I also realized that oil is a special beast in a class all its own. Based on actual history and current affairs, it is clear to me that oil deserves more than the Boolean treatment. At a minimum Oil needs the Civ4: Colonization treatment. It needs to be harvested like :hammers: or :food:, but should accumulate like guns, cloth or ore does in Colonization. I believe the quantification of oil resources would allow a game to mimic the effects of oil-richness that really do exist in real life. I'm thinking that the combustion tech should enable an oil slider that determines how much of the oil consumption or reliance the civilization has (helping industry & military, but causing :yuck: and global warming), the less you consume, the more you have to sell to other civs.

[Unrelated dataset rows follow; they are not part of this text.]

DFT results

Formula & System & Method & Remark & Result \\
\hline
Si (Fd-3m) with N on 0.781% of the Si sites (3.9×10²⁰ cm⁻³) & periodic array of neutral dopants, at the undoped r2SCAN lattice, site symmetry 3m, no spin-orbit coupling & TASK on r2SCAN geometries & not checked against measurements; another form is close in energy, and other methods may prefer it & valence-band shift ΔE$_{v}$ relative to the undoped crystal, aligned at the host cores -0.013 eV; Bloch character retained by the valence band edge 94 %; N contribution to the valence band maximum 1.0 %; spin splitting at the top of the valence band (E$_{minority}$ − E$_{majority}$) -0.011 eV \\
GaN (P63mc) with Zn on 2.78% of the Ga sites (1.2×10²¹ cm⁻³) & periodic array of neutral dopants, at the undoped r2SCAN lattice, no spin-orbit coupling & TASK on r2SCAN geometries & not checked against measurements & valence-band shift ΔE$_{v}$ relative to the undoped crystal, aligned at the host cores 0.157 eV; Bloch character retained by the valence band edge 81 %; Zn contribution to the valence band maximum 6.4 %; doping-induced conduction band edge shift (aligned at the host cores) 0.067 eV; spectral weight P$_{Km}$(k) of the conduction band edge state 100 %; CBM weight on Zn 0.6 % \\
germanium (space group Fd-3m) substitutionally doped with antimony to 8.1×10²⁰ atoms/cm³ (1.85 atomic percent) & periodically repeated neutral dopants, lattice constants fixed at the undoped r2SCAN values, no SOC, L-point conduction band edge & HSE06 on r2SCAN geometries & not checked against measurements & valence-band shift ΔE$_{v}$ relative to the undoped crystal, aligned at the host cores -0.070 eV; Bloch character retained by the valence band edge 99 %; Sb contribution to the valence band maximum 2.7 %; doping-induced conduction band edge shift (aligned at the host cores) -0.098 eV; spectral weight P$_{Km}$(k) of the conduction band edge state 99 %; CBM weight on Sb 3.5 % \\
hexagonal GaN (P63mc) in which Se substitutes for 2.08% of the N (dopant concentration 9.2×10²⁰ cm⁻³) & neutral dopants in a periodic supercell, undoped r2SCAN lattice parameters, without SOC & LAK on r2SCAN geometries & not checked against measurements & valence-band shift ΔE$_{v}$ relative to the undoped crystal, aligned at the host cores -0.014 eV; Bloch character retained by the valence band edge 98 %; Se contribution to the valence band maximum 1.9 %; doping-induced conduction band edge shift (aligned at the host cores) -0.017 eV; spectral weight P$_{Km}$(k) of the conduction band edge state 97 %; CBM weight on Se 0.6 % \\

I'm thinking about modding BtS to make oil a more integral part of the late game. I'm not asking about how to implement any of these features, but I am asking for anyone's ideas what these changes should be. Any criticisms the ideas I listed above are welcome. Thanks in advance.
 
Ideally it would work as you described. You could harvest Oil just as you do hammers or food, but oil using units would consume that, the more units you have the more oil is consumed. It would be cool if you could stockpile it, and trade it on a per turn basis (not Boolean, but more as a given quantity, similar to how you do in Hearts of Iron 2, and also similar to how the gold per turn trading already works in civ.
 
There's a Fuel mod that deals with this. Its in the downloads.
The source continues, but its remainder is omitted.